Torch1.10.2 is slower than torch1.9.1

Hukongtao · August 12, 2022, 7:41am

I recently upgraded my pytorch version from 1.9.1 to 1.10.2 due to project needs. But found that the training speed dropped by 20% to 30% for the same multi-tasks model.

After profiling, I found the reason is that the code of torch1.10 has the following logic:

github.com

pytorch/pytorch/blob/v1.10.2/torch/nn/parallel/distributed.py#L1378


      
                      # already have been joined and have stale module buffers.
                      if self._join_config.enable:
                          authoritative_rank = self._find_common_rank(
                              self._distributed_rank, True
                          )
                      else:
                          # The process with rank 0 is considered the authoritative copy.
                          authoritative_rank = 0
                      # Update self.modules_buffers incase any buffers were
                      # reassigned.
                      self._assign_modules_buffers()
                      self._distributed_broadcast_coalesced(
                          self.modules_buffers,
                          self.broadcast_bucket_size,
                          authoritative_rank,
                      )
          
          
def _passing_sync_batchnorm_handle(self, module):
              for layer in module.modules():
                  if isinstance(layer, torch.nn.modules.SyncBatchNorm):
                      if self.device_type == "cpu":

When using DDP, the model will assign module buffers before each forward.Time will be spent in the following sections:

github.com

pytorch/pytorch/blob/71f889c7d265b9636b93ede9d651c0a9c4bee191/torch/nn/parallel/distributed.py#L752


      
              """
              Assigns module buffers to self.modules_buffers which are then used to
              broadcast across ranks when broadcast_buffers=True.
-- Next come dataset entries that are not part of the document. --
Relaxed structures from a DFT study of S on Rh's site at the 1/2⟨110⟩ 60° dislocation in Rh (Fm-3m)

They can include metastable forms and reference structures, such as a clean host or a free molecule. Learned potentials proposed many of the starting structures, and made any amorphous part.

The defect in the dipole's cell (Rh629S), relaxed in PBEsol with the first 417 atoms held:
630
Lattice="40.6923 0 -0.6684 1.2043 26.2167 0.6924 0 0 8.0214" pbc="T T T"
Rh 19.523 1.009 -0.283
Rh 24.29 0.858 -0.246
Rh 25.884 3.016 -0.175
Rh 21.156 3.115 -0.21
Rh 22.783 5.244 -0.15
Rh 38.204 7.618 -0.202
Rh 35.337 3.162 -0.056
Rh 27.461 5.187 -0.125
Rh 32.133 5.243 -0.098
Rh 36.815 5.379 -0.078
Rh 24.398 7.395 -0.107
Rh 29.011 7.377 -0.102
Rh 19.806 7.525 -0.113
Rh 33.62 7.463 -0.122
Rh 25.966 9.565 -0.075
Rh 21.406 9.667 -0.066
Rh 40.088 3.338 0.003
Rh 22.964 11.813 -0.026
Rh 23.121 18.385 0.141
Rh 2.021 7.829 0.24
Rh 22.22 22.829 0.285
Rh 23.88 24.935 0.37
Rh 0.868 5.543 0.703
Rh 2.701 1.299 0.774
Rh 7.524 1.367 0.937
Rh 4.237 3.482 0.891
Rh 17.13 1.117 1.041
Rh 12.33 1.321 1.006
Rh 9.119 3.534 1.036
Rh 40.47 7.722 1.049
Rh 21.91 0.917 1.071
Rh 23.523 3.05 1.142
Rh 18.78 3.206 1.115
Rh 13.991 3.427 1.091
Rh 5.761 5.64 1.101
Rh 28.246 3.013 1.191
Rh 25.124 5.201 1.198
Rh 29.797 5.202 1.227
Rh 20.435 5.313 1.179
Rh 34.471 5.305 1.249
Rh 15.682 5.508 1.171
Rh 10.679 5.668 1.161
Rh 22.096 7.448 1.227
Rh 26.704 7.371 1.234
Rh 31.317 7.41 1.23
Rh 35.918 7.533 1.186
Rh 17.535 7.624 1.223
Rh 13.092 7.872 1.235
Rh 37.709 3.246 1.306
Rh 39.172 5.462 1.281
Rh 8.712 7.89 1.279
Rh 23.683 9.601 1.267
Rh 28.251 9.561 1.252
Rh 19.139 9.757 1.275
Rh 14.644 9.988 1.295
Rh 10.167 10.113 1.344
Rh 25.233 11.763 1.299
Rh 20.701 11.896 1.32
Rh 16.198 12.118 1.341
Rh 4.257 7.856 1.431
Rh 5.706 10.07 1.444
Rh 7.198 12.293 1.428
Rh 11.697 12.292 1.371
Rh 22.263 14.033 1.359
Rh 17.765 14.255 1.383
Rh 13.247 14.443 1.402
Rh 8.709 14.504 1.432
Rh 19.325 16.389 1.43
Rh 14.805 16.59 1.442
Rh 2.382 25.305 1.436
Rh 2.685 12.212 1.54
Rh 4.172 14.444 1.496
Rh 5.676 16.668 1.478
Rh 10.244 16.691 1.451
Rh 20.916 18.511 1.486
Rh 16.405 18.732 1.489
Rh 7.199 18.879 1.478
Rh 11.812 18.861 1.483
Rh 22.987 20.644 1.546
Rh 18.137 20.854 1.539
Rh 4.077 21.012 1.474
Rh 13.427 21.012 1.526
Rh 8.749 21.069 1.501
Rh 5.6 23.218 1.488
Rh 7.151 25.407 1.544
Rh 1.209 9.975 1.613
Rh 19.818 22.943 1.608
Rh 15.054 23.141 1.586
Rh 10.326 23.24 1.551
Rh 11.919 25.398 1.622
Rh 21.478 25.03 1.687
Rh 16.687 25.248 1.658
Rh 0.304 1.219 2.051
Rh 1.797 3.434 2.077
Rh 5.11 1.342 2.204
Rh 9.931 1.367 2.315
Rh 6.673 3.512 2.323
Rh 3.327 5.594 2.303
Rh 24.29 0.858 2.428
Rh 19.523 1.009 2.391
Rh 14.732 1.227 2.363
Rh 16.392 3.313 2.441
Rh 11.568 3.517 2.406
Rh 25.884 3.016 2.499
Rh 21.156 3.115 2.464
Rh 22.783 5.244 2.524
Rh 27.461 5.187 2.549
Rh 18.073 5.403 2.511
Rh 13.223 5.612 2.504
Rh 8.193 5.663 2.482
Rh 38.204 7.618 2.472
Rh 35.337 3.162 2.617
Rh 32.133 5.243 2.576
Rh 36.815 5.379 2.596
Rh 24.398 7.395 2.567
Rh 29.011 7.377 2.572
Rh 19.806 7.525 2.561
Rh 33.62 7.463 2.552
Rh 15.296 7.746 2.563
Rh 10.905 7.923 2.589
Rh 25.966 9.565 2.599
Rh 21.406 9.667 2.608
Rh 16.886 9.868 2.619
Rh 22.964 11.813 2.648
Rh 40.088 3.338 2.677
Rh 6.492 7.859 2.666
Rh 7.936 10.096 2.723
Rh 12.404 10.082 2.652
Rh 18.446 12.002 2.666
Rh 13.949 12.223 2.691
Rh 9.446 12.31 2.731
Rh 20.013 14.139 2.709
Rh 15.511 14.36 2.73
Rh 4.946 12.263 2.812
Rh 6.442 14.485 2.795
Rh 10.978 14.492 2.751
Rh 21.568 16.268 2.755
Rh 17.072 16.499 2.775
Rh 7.96 16.694 2.798
Rh 12.528 16.655 2.783
Rh 23.121 18.385 2.815
Rh 18.676 18.633 2.826
Rh 4.893 18.845 2.82
Rh 14.114 18.809 2.823
Rh 9.506 18.885 2.816
Rh 6.413 21.054 2.822
Rh 3.238 23.165 2.794
Rh 4.764 25.371 2.82
Rh 2.021 7.829 2.913
Rh 3.464 10.04 2.855
Rh 20.527 20.749 2.879
Rh 15.775 20.943 2.871
Rh 11.086 21.055 2.852
Rh 17.43 23.051 2.935
Rh 7.963 23.243 2.859
Rh 12.687 23.206 2.908
Rh 9.538 25.418 2.928
Rh 22.22 22.829 2.959
Rh 23.88 24.935 3.044
Rh 19.08 25.14 3.009
Rh 14.3 25.339 2.979
Rh 2.701 1.299 3.447
Rh 0.868 5.543 3.376
Rh 7.524 1.367 3.611
Rh 4.237 3.482 3.565
Rh 21.91 0.917 3.744
Rh 17.13 1.117 3.714
Rh 12.33 1.321 3.679
Rh 9.119 3.534 3.71
Rh 40.47 7.722 3.722
Rh 23.523 3.05 3.816
Rh 18.78 3.206 3.788
Rh 13.991 3.427 3.765
Rh 15.682 5.508 3.845
Rh 5.761 5.64 3.775
Rh 10.679 5.668 3.835
Rh 28.247 3.013 3.864
Rh 25.124 5.201 3.871
Rh 29.797 5.202 3.901
Rh 20.435 5.313 3.852
Rh 34.471 5.305 3.923
Rh 22.096 7.448 3.901
Rh 26.704 7.371 3.908
Rh 31.317 7.41 3.904
Rh 35.918 7.533 3.86
Rh 17.535 7.624 3.897
Rh 13.092 7.872 3.909
Rh 23.683 9.601 3.941
Rh 28.251 9.561 3.926
Rh 19.139 9.757 3.949
Rh 37.709 3.246 3.98
Rh 39.172 5.462 3.955
Rh 8.712 7.89 3.953
Rh 14.644 9.988 3.969
Rh 10.167 10.113 4.018
Rh 25.233 11.763 3.972
Rh 20.7 11.896 3.994
Rh 16.198 12.118 4.015
Rh 11.697 12.292 4.044
Rh 22.263 14.033 4.033
Rh 4.257 7.856 4.105
Rh 5.706 10.07 4.117
Rh 7.198 12.293 4.102
Rh 17.765 14.255 4.057
Rh 13.247 14.443 4.076
Rh 8.709 14.504 4.106
Rh 19.325 16.389 4.104
Rh 14.805 16.59 4.116
Rh 10.244 16.691 4.125
Rh 4.077 21.012 4.148
Rh 2.382 25.305 4.11
Rh 2.685 12.212 4.213
Rh 4.172 14.444 4.17
Rh 5.676 16.668 4.152
Rh 20.916 18.511 4.16
Rh 16.405 18.732 4.162
Rh 7.199 18.879 4.152
Rh 11.812 18.861 4.156
Rh 22.987 20.644 4.22
Rh 18.137 20.854 4.213
Rh 13.427 21.012 4.2
Rh 8.749 21.069 4.175
Rh 5.6 23.218 4.161
Rh 10.326 23.24 4.225
Rh 7.151 25.407 4.217
Rh 1.209 9.975 4.286
Rh 19.818 22.943 4.282
Rh 15.054 23.141 4.26
Rh 16.687 25.248 4.332
Rh 11.919 25.398 4.295
Rh 21.478 25.03 4.36
Rh 0.304 1.219 4.725
Rh 1.797 3.434 4.751
Rh 5.11 1.342 4.877
Rh 14.732 1.227 5.036
Rh 9.931 1.367 4.989
Rh 6.672 3.512 4.996
Rh 3.327 5.594 4.977
Rh 24.29 0.858 5.102
Rh 19.523 1.009 5.065
Rh 21.156 3.115 5.138
Rh 16.392 3.313 5.115
Rh 11.568 3.517 5.079
Rh 38.204 7.618 5.146
Rh 25.884 3.016 5.173
Rh 22.783 5.244 5.198
Rh 27.461 5.187 5.223
Rh 32.133 5.243 5.25
Rh 18.073 5.403 5.184
Rh 13.223 5.612 5.177
Rh 8.193 5.663 5.156
Rh 24.398 7.395 5.241
Rh 29.011 7.377 5.246
Rh 19.806 7.525 5.234
Rh 33.62 7.463 5.226
Rh 15.296 7.746 5.237
Rh 35.337 3.162 5.291
Rh 40.088 3.338 5.35
Rh 36.815 5.379 5.27
Rh 6.492 7.859 5.34
Rh 10.905 7.923 5.263
Rh 25.966 9.565 5.272
Rh 21.406 9.667 5.282
Rh 16.886 9.868 5.293
Rh 12.404 10.082 5.325
Rh 22.964 11.813 5.321
Rh 18.446 12.002 5.34
Rh 7.936 10.096 5.397
Rh 13.949 12.223 5.365
Rh 9.446 12.31 5.404
Rh 20.013 14.139 5.382
Rh 15.511 14.36 5.403
Rh 10.978 14.492 5.425
Rh 21.568 16.268 5.429
Rh 17.072 16.499 5.448
Rh 3.464 10.04 5.529
Rh 4.946 12.263 5.486
Rh 6.442 14.485 5.469
Rh 7.96 16.694 5.472
Rh 12.528 16.655 5.456
Rh 23.121 18.385 5.488
Rh 18.676 18.633 5.5
Rh 4.893 18.845 5.494
Rh 14.114 18.809 5.497
Rh 9.506 18.885 5.49
Rh 15.775 20.943 5.544
Rh 6.413 21.054 5.496
Rh 11.086 21.055 5.526
Rh 3.238 23.165 5.468
Rh 7.963 23.243 5.533
Rh 4.764 25.371 5.494
Rh 2.021 7.829 5.587
Rh 20.527 20.749 5.552
Rh 22.22 22.829 5.633
Rh 17.43 23.051 5.608
Rh 12.687 23.206 5.582
Rh 9.538 25.418 5.602
Rh 23.88 24.935 5.718
Rh 19.08 25.14 5.682
Rh 14.3 25.339 5.653
Rh 0.868 5.543 6.05
Rh 2.701 1.299 6.121
Rh 4.237 3.482 6.239
Rh 7.524 1.367 6.284
Rh 21.91 0.917 6.418
Rh 17.13 1.117 6.388
Rh 12.33 1.321 6.353
Rh 13.991 3.427 6.438
Rh 9.119 3.534 6.383
Rh 5.761 5.64 6.449
Rh 40.47 7.722 6.396
Rh 23.523 3.05 6.489
Rh 28.247 3.013 6.538
Rh 18.78 3.206 6.462
Rh 25.124 5.201 6.545
Rh 20.435 5.313 6.526
Rh 15.682 5.508 6.518
Rh 10.679 5.668 6.509
Rh 35.918 7.533 6.533
Rh 29.797 5.202 6.575
Rh 34.471 5.305 6.596
Rh 39.172 5.462 6.629
Rh 22.096 7.448 6.574
Rh 26.704 7.371 6.581
Rh 31.317 7.41 6.577
Rh 17.535 7.624 6.571
Rh 8.712 7.89 6.627
Rh 13.092 7.872 6.583
Rh 23.683 9.601 6.614
Rh 28.251 9.561 6.599
Rh 19.139 9.757 6.622
Rh 14.644 9.988 6.643
Rh 25.233 11.763 6.646
Rh 37.709 3.246 6.654
Rh 10.167 10.113 6.691
Rh 20.701 11.896 6.667
Rh 16.198 12.118 6.689
Rh 11.697 12.292 6.718
Rh 22.263 14.033 6.706
Rh 17.765 14.255 6.731
Rh 4.257 7.856 6.778
Rh 5.706 10.071 6.791
Rh 7.198 12.293 6.775
Rh 4.172 14.444 6.843
Rh 13.247 14.443 6.75
Rh 8.709 14.504 6.78
Rh 19.325 16.389 6.778
Rh 14.805 16.59 6.79
Rh 5.676 16.668 6.826
Rh 10.244 16.691 6.799
Rh 20.916 18.511 6.834
Rh 16.405 18.732 6.836
Rh 7.199 18.879 6.826
Rh 11.812 18.861 6.83
Rh 4.077 21.012 6.821
Rh 8.749 21.069 6.848
Rh 5.6 23.218 6.835
Rh 2.382 25.305 6.784
Rh 2.685 12.212 6.887
Rh 22.987 20.644 6.893
Rh 18.137 20.854 6.886
Rh 13.427 21.012 6.874
Rh 15.054 23.141 6.934
Rh 10.326 23.24 6.898
Rh 7.151 25.407 6.891
Rh 1.209 9.975 6.96
Rh 19.818 22.943 6.956
Rh 21.478 25.03 7.035
Rh 16.687 25.248 7.006
Rh 11.919 25.398 6.969
Rh 0.304 1.219 7.398
Rh 1.797 3.434 7.424
Rh 5.11 1.342 7.551
Rh 14.732 1.227 7.71
Rh 9.931 1.367 7.662
Rh 6.672 3.512 7.67
Rh 3.327 5.594 7.651
Rh 16.392 3.313 7.788
Rh 11.568 3.517 7.753
Rh 8.193 5.663 7.829
Rh 18.073 5.403 7.858
Rh 13.223 5.612 7.851
Rh 15.296 7.746 7.911
Rh 10.905 7.924 7.936
Rh 6.492 7.859 8.014
Rh 16.886 9.868 7.967
Rh 12.404 10.082 7.999
Rh 18.446 12.002 8.014
Rh 13.949 12.223 8.038
Rh 7.936 10.096 8.07
Rh 9.446 12.31 8.078
Rh 20.013 14.139 8.057
Rh 15.511 14.36 8.078
Rh 6.442 14.485 8.143
Rh 10.978 14.492 8.1
Rh 21.568 16.268 8.102
Rh 17.072 16.499 8.123
Rh 7.96 16.694 8.146
Rh 12.528 16.655 8.131
Rh 3.238 23.165 8.142
Rh 3.464 10.04 8.202
Rh 4.946 12.263 8.16
Rh 18.676 18.633 8.174
Rh 4.893 18.845 8.168
Rh 14.114 18.809 8.171
Rh 9.506 18.885 8.164
Rh 20.527 20.749 8.227
Rh 15.775 20.943 8.219
Rh 6.413 21.054 8.171
Rh 11.086 21.055 8.2
Rh 7.963 23.243 8.207
Rh 4.764 25.371 8.168
Rh 17.43 23.051 8.283
Rh 12.687 23.206 8.256
Rh 14.3 25.339 8.327
Rh 9.538 25.418 8.276
Rh 19.08 25.14 8.357
Rh 39.641 9.877 -0.301
Rh 29.055 0.854 -0.174
Rh 35.1 9.696 -0.169
Rh 36.582 11.941 -0.234
Rh 33.533 14.033 -0.155
Rh 33.827 0.945 -0.062
Rh 30.611 3.038 -0.114
Rh 30.534 9.587 -0.099
Rh 27.505 11.755 -0.052
Rh 32.04 11.807 -0.114
Rh 38.594 1.119 0.006
Rh 24.517 13.966 0.009
Rh 29.022 13.969 -0.042
Rh 26.052 16.144 0.043
Rh 30.533 16.201 -0.035
Rh 27.511 18.365 0.116
Rh 32.141 18.408 0.091
Rh 25.525 20.588 0.22
Rh 30.423 20.619 0.27
Rh 27.082 22.725 0.341
Rh 31.953 22.798 0.449
Rh 28.678 24.896 0.434
Rh 33.504 24.952 0.595
Rh 35.291 20.619 0.677
Rh 36.792 22.894 0.703
Rh 38.29 25.121 0.697
Rh 40.086 20.874 0.778
Rh 41.563 23.091 0.762
Rh 40.327 14.306 0.936
Rh 38.696 18.636 0.887
Rh 38.847 12.04 1.027
Rh 37.265 16.367 0.984
Rh 26.669 0.841 1.119
Rh 37.375 9.777 1.109
Rh 35.798 14.106 1.092
Rh 31.445 0.884 1.226
Rh 32.818 9.631 1.21
Rh 34.311 11.864 1.173
Rh 32.771 16.165 1.223
Rh 36.206 1.029 1.309
Rh 32.973 3.089 1.254
Rh 29.774 11.778 1.261
Rh 26.769 13.947 1.326
Rh 31.271 13.985 1.251
Rh 28.285 16.162 1.342
Rh 23.811 16.175 1.403
Rh 29.73 18.397 1.419
Rh 1.112 16.556 1.54
Rh 25.312 18.332 1.471
Rh 2.588 18.792 1.492
S 34.043 18.82 1.498
Rh 27.999 20.594 1.577
Rh 24.638 22.74 1.645
Rh 32.746 20.68 1.715
Rh 29.522 22.754 1.718
Rh 26.275 24.891 1.734
Rh 31.09 24.922 1.83
Rh 34.393 22.809 1.968
Rh 35.897 25.023 1.995
Rh 37.737 20.786 2.096
Rh 39.189 23.005 2.069
Rh 40.688 25.219 2.068
Rh 36.339 18.523 2.195
Rh 40.984 18.721 2.182
Rh 41.112 12.136 2.284
Rh 38.061 14.208 2.344
Rh 39.529 16.475 2.258
Rh 39.641 9.876 2.372
Rh 36.583 11.938 2.439
Rh 35.005 16.226 2.425
Rh 29.054 0.853 2.499
Rh 35.1 9.694 2.505
Rh 33.533 14.02 2.525
Rh 33.826 0.945 2.611
Rh 30.611 3.037 2.561
Rh 30.533 9.585 2.574
Rh 27.503 11.75 2.62
Rh 32.039 11.8 2.563
Rh 29.017 13.964 2.633
Rh 30.508 16.182 2.63
Rh 38.6 1.124 2.679
Rh 24.516 13.965 2.682
Rh 26.051 16.142 2.717
Rh 3.393 16.621 2.839
Rh 27.507 18.362 2.79
Rh 31.883 18.401 2.751
Rh 1.738 20.95 2.798
Rh 1.902 14.385 2.881
Rh 25.517 20.589 2.895
Rh 30.394 20.628 2.957
Rh 27.08 22.725 3.015
Rh 31.941 22.797 3.145
Rh 28.677 24.894 3.107
Rh 33.502 24.949 3.272
Rh 35.399 20.712 3.398
Rh 36.813 22.917 3.371
Rh 41.565 23.092 3.435
Rh 38.301 25.13 3.371
Rh 38.663 18.64 3.534
Rh 40.084 20.875 3.45
Rh 40.327 14.305 3.608
Rh 38.849 12.037 3.699
Rh 37.258 16.381 3.655
Rh 26.669 0.842 3.793
Rh 37.374 9.779 3.785
Rh 34.309 11.855 3.848
Rh 35.799 14.102 3.772
Rh 34.183 18.414 3.785
Rh 31.445 0.882 3.9
Rh 32.973 3.088 3.928
Rh 32.818 9.63 3.885
Rh 29.769 11.77 3.935
Rh 31.269 13.987 3.924
Rh 32.756 16.194 3.886
Rh 36.209 1.031 3.983
Rh 26.769 13.946 4
Rh 28.282 16.16 4.021
Rh 23.813 16.175 4.078
Rh 25.319 18.332 4.148
Rh 29.703 18.413 4.123
Rh 1.113 16.556 4.213
Rh 2.589 18.792 4.165
Rh 27.986 20.595 4.254
Rh 24.637 22.74 4.319
Rh 32.857 20.669 4.385
Rh 29.511 22.751 4.398
Rh 26.276 24.89 4.409
Rh 31.084 24.922 4.507
Rh 34.403 22.81 4.639
Rh 39.193 23.009 4.745
Rh 35.902 25.03 4.67
Rh 40.69 25.221 4.742
Rh 40.965 18.721 4.85
Rh 37.741 20.79 4.773
Rh 39.531 16.469 4.924
Rh 39.642 9.875 5.046
Rh 41.113 12.136 4.958
Rh 38.067 14.207 5.013
Rh 36.433 18.531 4.962
Rh 36.578 11.957 5.114
Rh 35.013 16.268 5.11
Rh 29.054 0.854 5.173
Rh 30.61 3.038 5.234
Rh 30.534 9.586 5.248
Rh 35.101 9.694 5.179
Rh 32.039 11.808 5.236
Rh 33.531 14.034 5.196
Rh 33.827 0.946 5.285
Rh 27.503 11.753 5.295
Rh 29.021 13.967 5.307
Rh 30.522 16.194 5.305
Rh 38.598 1.123 5.353
Rh 24.517 13.966 5.357
Rh 26.054 16.145 5.395
Rh 31.967 18.427 5.366
Rh 3.393 16.621 5.513
Rh 27.519 18.365 5.483
Rh 1.734 20.949 5.47
Rh 1.902 14.384 5.555
Rh 25.514 20.589 5.57
Rh 30.427 20.623 5.625
Rh 27.078 22.723 5.69
Rh 31.949 22.786 5.805
Rh 28.676 24.894 5.783
Rh 33.506 24.95 5.946
Rh 35.347 20.704 6.019
Rh 38.298 25.128 6.045
Rh 40.087 20.877 6.128
Rh 36.812 22.912 6.052
Rh 41.564 23.091 6.11
Rh 38.709 18.635 6.219
Rh 40.327 14.305 6.283
Rh 37.275 16.362 6.323
Rh 38.848 12.04 6.373
Rh 35.8 14.104 6.441
Rh 26.669 0.842 6.467
Rh 37.375 9.778 6.455
Rh 34.31 11.863 6.522
Rh 34.235 18.407 6.473
Rh 31.446 0.884 6.574
Rh 32.973 3.089 6.602
Rh 32.818 9.632 6.558
Rh 29.77 11.772 6.607
Rh 31.272 13.996 6.598
Rh 32.769 16.224 6.573
Rh 36.208 1.029 6.657
Rh 26.771 13.949 6.674
Rh 28.294 16.166 6.696
Rh 23.811 16.175 6.751
Rh 25.31 18.332 6.82
Rh 29.782 18.408 6.803
Rh 2.584 18.792 6.836
Rh 1.111 16.556 6.886
Rh 28.01 20.596 6.926
Rh 32.854 20.66 7.033
Rh 24.637 22.74 6.994
Rh 29.523 22.753 7.07
Rh 26.275 24.891 7.083
Rh 31.086 24.927 7.174
Rh 34.407 22.804 7.321
Rh 35.898 25.027 7.343
Rh 39.188 23.005 7.419
Rh 40.689 25.22 7.416
Rh 40.984 18.722 7.531
Rh 37.722 20.784 7.45
Rh 41.112 12.137 7.632
Rh 39.532 16.473 7.604
Rh 36.482 18.499 7.586
Rh 38.064 14.204 7.691
Rh 35.019 16.275 7.781
Rh 1.741 20.951 8.145
Rh 1.902 14.385 8.228
Rh 3.392 16.621 8.186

Note that this
              must be called every time buffers need to be synced because buffers can
              be reassigned by user module,
              see https://github.com/pytorch/pytorch/issues/63916.
              """
              # Collect buffers for modules, filtering out buffers that should be ignored.
              named_module_buffers = [
                  (buffer, buffer_name)
                  for buffer_name, buffer in self.module.named_buffers()
              ]
              self.modules_buffers = [
                  buffer
                  for (buffer, buffer_name) in named_module_buffers
                  if buffer_name not in self.parameters_to_ignore
              ]
          
          
def _build_param_to_name_mapping(self, parameters):
              param_to_param_index = {parameters[0][i]: i for i in range(len(parameters[0]))}
              param_set = set(parameters[0])

I would like to know how I can avoid this assign of buffers?